Tuesday 16 November 2010

A marriage made in the media

Left-leaning though I may be politically, I'm not some Republican, anti-Monarchy, class war activist. I don't believe Britain should throw away the cultural trappings of history and pageantry lightly, especially when there does seem some genuine merit to the argument that they bring trade and tourism to Britain, and they have demonstrably increased giving to charities to which they've lent their patronage.

However. Today's announcement of the engagement of Prince William and Kate Whats-her-face is not what I call news. It's utterly drenched the media today, who have clearly had their pieces ready for some time in anticipation of the event we're all talking about. Well, they're talking about.

So the economic crisis, the compensation paid out to the Brits held without trial in Guantanamo Bay, all the various long-running genuine news stories (Darfur, Pakistan, Indonesia, Burma, just to name a few picked at random) have utterly disappeared into a morass of fawning, gushing, delighted news readers and reporters. They all seem to have put their best pearls on for the day, and can be seen grinning like Stepford Wives as the news that's being described as 'breaking' even at 9pm on the News Channel is repeated for the 43rd time today.

It's utterly, utterly meaningless. In what's already a story entirely constructed of fluff and fill, we've been blessed with the news that Esther Rantzen is 'delighted' (we can all sleep soundly in our beds knowing that), that Sophie Wessex is 'thrilled', and that Royal Crown Derby had been pre-prepping plates for the occasion for four years, among countless other inconsequentialities. I've even found out that Camilla Parker-Bowles is down with the kids, describing it as 'wicked'.

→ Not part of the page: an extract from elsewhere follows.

Calculated properties

At the PET-OMat-S (machine-learned potential) level, WCrO6 (P4/mmm, no. 123) (at 12 GPa) shows a mean atomic volume of 13 A^3/atom. At the LDA level, alpha-germanium monotelluride (R3m, no. 160) shows a mean atomic volume of 26 A^3/atom. In the lab, GeTe (Fm-3m) shows a volume of 27.27 Å³/atom (diffraction). At the PET-OMAD-S+D3(BJ) (machine-learned potential) level, HgZnS2 (P3m1) (-0.5% biaxial strain in the (10-10) plane) shows a mean atomic volume of 21 A^3/atom. According to PBE, Cd3CTe (Pmmm, no. 47) (at 1 GPa) has a mean atomic volume of 23 A^3/atom. According to MACE-MPA-0+D3(BJ) (machine-learned potential), ScAl3N4 (Pm-3m, no. 221) has a mean atomic volume of 9 A^3/atom. According to r2SCAN, Zr2CN (P4/mmm, no. 123) (under uniaxial strain of +1.5% in the [001] direction) has a mean atomic volume of 13 A^3/atom. At the TPSS level, niobium mononitride (Fm-3m, no. 225) (remark: doubtful: the pseudopotential, basis or grid may have caused an error) shows a mean atomic volume of 11 A^3/atom. Measurements on NbN (Fm-3m) find a volume of 10.57 Å³/atom (diffraction). According to r2SCAN, HfPtGe2 (Pmn21, no. 31) ((001) plane strained biaxially by +1%) has a mean atomic volume of 18 A^3/atom. At the PET-OMat-S (machine-learned potential) level, ZrTiSe4 (P2/c, no. 13) shows a mean atomic volume of 26 A^3/atom. In experiments on ZrTiSe4 (P2/m), the volume is 23.13 Å³/atom (diffraction). According to PET-OMat-S (machine-learned potential), KLiSnN2 (P-4m2) (-0.5% biaxial strain in the (100) plane) has a mean atomic volume of 17 A^3/atom. According to PET-MAD-S 1.6 (machine-learned potential), rubidium fluoride (P63/mmc, no. 194) has a mean atomic volume of 27 A^3/atom. When RbF (Fm-3m) is measured, the volume is 22.43 Å³/atom (diffraction). At the SevenNet-l3i5 (machine-learned potential) level, GeSiO4 (C2, no. 5) ((001) plane strained biaxially by -0.8%) shows a mean atomic volume of 16 A^3/atom. According to PBEsol, Mg3ZnO4 (Imm2, no. 44) (under uniaxial strain of +1% in the [100] direction) has a mean atomic volume of 11 A^3/atom. According to optB88-vdW, MgVAsO6 (Cm, no. 8) (at 3 GPa) has a mean atomic volume of 11 A^3/atom. According to PBEsol, BaSr2S3 (P-3m1) has a mean atomic volume of 28 A^3/atom. At the MACE-MPA-0 (machine-learned potential) level, LiAgB2C2 (P-3m1, no. 164) shows a mean atomic volume of 9 A^3/atom. At the EAM (force field) level, PtCu5Al2 (R-3m, no. 166) (at 6 GPa) shows a mean atomic volume of 12 A^3/atom. According to WC, B2 TiZn (Pm-3m) has a mean atomic volume of 15 A^3/atom. At the SevenNet-l3i5+D3(BJ) (machine-learned potential) level, Al2TeSe (R3m) shows a mean atomic volume of 29 A^3/atom. At the LDA level, layered hexagonal scandium mononitride shows a mean atomic volume of 13 A^3/atom. In experiments on ScN (Fm-3m), the volume is 10.94 Å³/atom (diffraction). According to RPBE, SnS (F-43m) has a mean atomic volume of 36 A^3/atom. Experiment gives SnS (Pnma) a volume of 24.19 Å³/atom (diffraction). At the PBEsol level, Tl2SiF6 (Fm-3m) shows a mean atomic volume of 17 A^3/atom. According to PET-OMat-S (machine-learned potential), La2Pd4Ga3Al3 (P6/mmm, no. 191) ((10-10) plane strained biaxially by -1%) has a mean atomic volume of 19 A^3/atom. According to SCAN, CdSc2S4 thiospinel has a mean atomic volume of 22 A^3/atom. At the PBEsol level, yavapaiite-type BaGeP2O8 (under uniaxial strain of -2% in the [100] direction) shows a mean atomic volume of 13 A^3/atom. In the lab, unstrained BaGeP2O8 (C2/m) shows a volume of 12.95 Å³/atom (293 K, diffraction). According to LDA, Hf3ZrN4 (C2/m, no. 12) has a mean atomic volume of 11 A^3/atom. According to PET-OMat-S+D3(BJ) (machine-learned potential), GeSnS3Se (P3m1, no. 156) has a mean atomic volume of 22 A^3/atom. At the MACE-MPA-0 (machine-learned potential) level, Zr2Ti3N5 (C2/m) shows a mean atomic volume of 11 A^3/atom. At the MACE-MPA-0 (machine-learned potential) level, ZrW2 (Fd-3m) shows a mean atomic volume of 19 A^3/atom. When ZrW2 (Fd-3m) is measured, the volume is 18.40 Å³/atom (diffraction). According to optB88-vdW, 2H-tungsten(IV) selenide has a mean atomic volume of 21 A^3/atom. When it is measured, the volume is 20.26 Å³/atom (diffraction). At the MACE-MPA-0 (machine-learned potential) level, tetragonal cuprous mercuric iodide ((100) plane strained biaxially by -2.4%) shows a mean atomic volume of 35 A^3/atom. When unstrained Cu2HgI4 (I-42m) is measured, the volume is 32.45 Å³/atom (diffraction). According to PET-OMat-S (machine-learned potential), TiNb2N3 (P-3m1) has a mean atomic volume of 11 A^3/atom.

Surely, surely, most of us simply don't care, do we? The news that the Royal family has invited in a bit of common blood (surely a necessity as the Royals of Europe are so inter-bred that they must be in danger of sprouting extra limbs out of inconvenient places) would, in any society not utterly obsessed with celebrity, be relegated to a footnote after the actual news.

As they look back over the day's 'events' for the umpteenth time, I do wonder if some of the journalists responsible for regurgitating this over and over again wonder what happened to the news, dammit.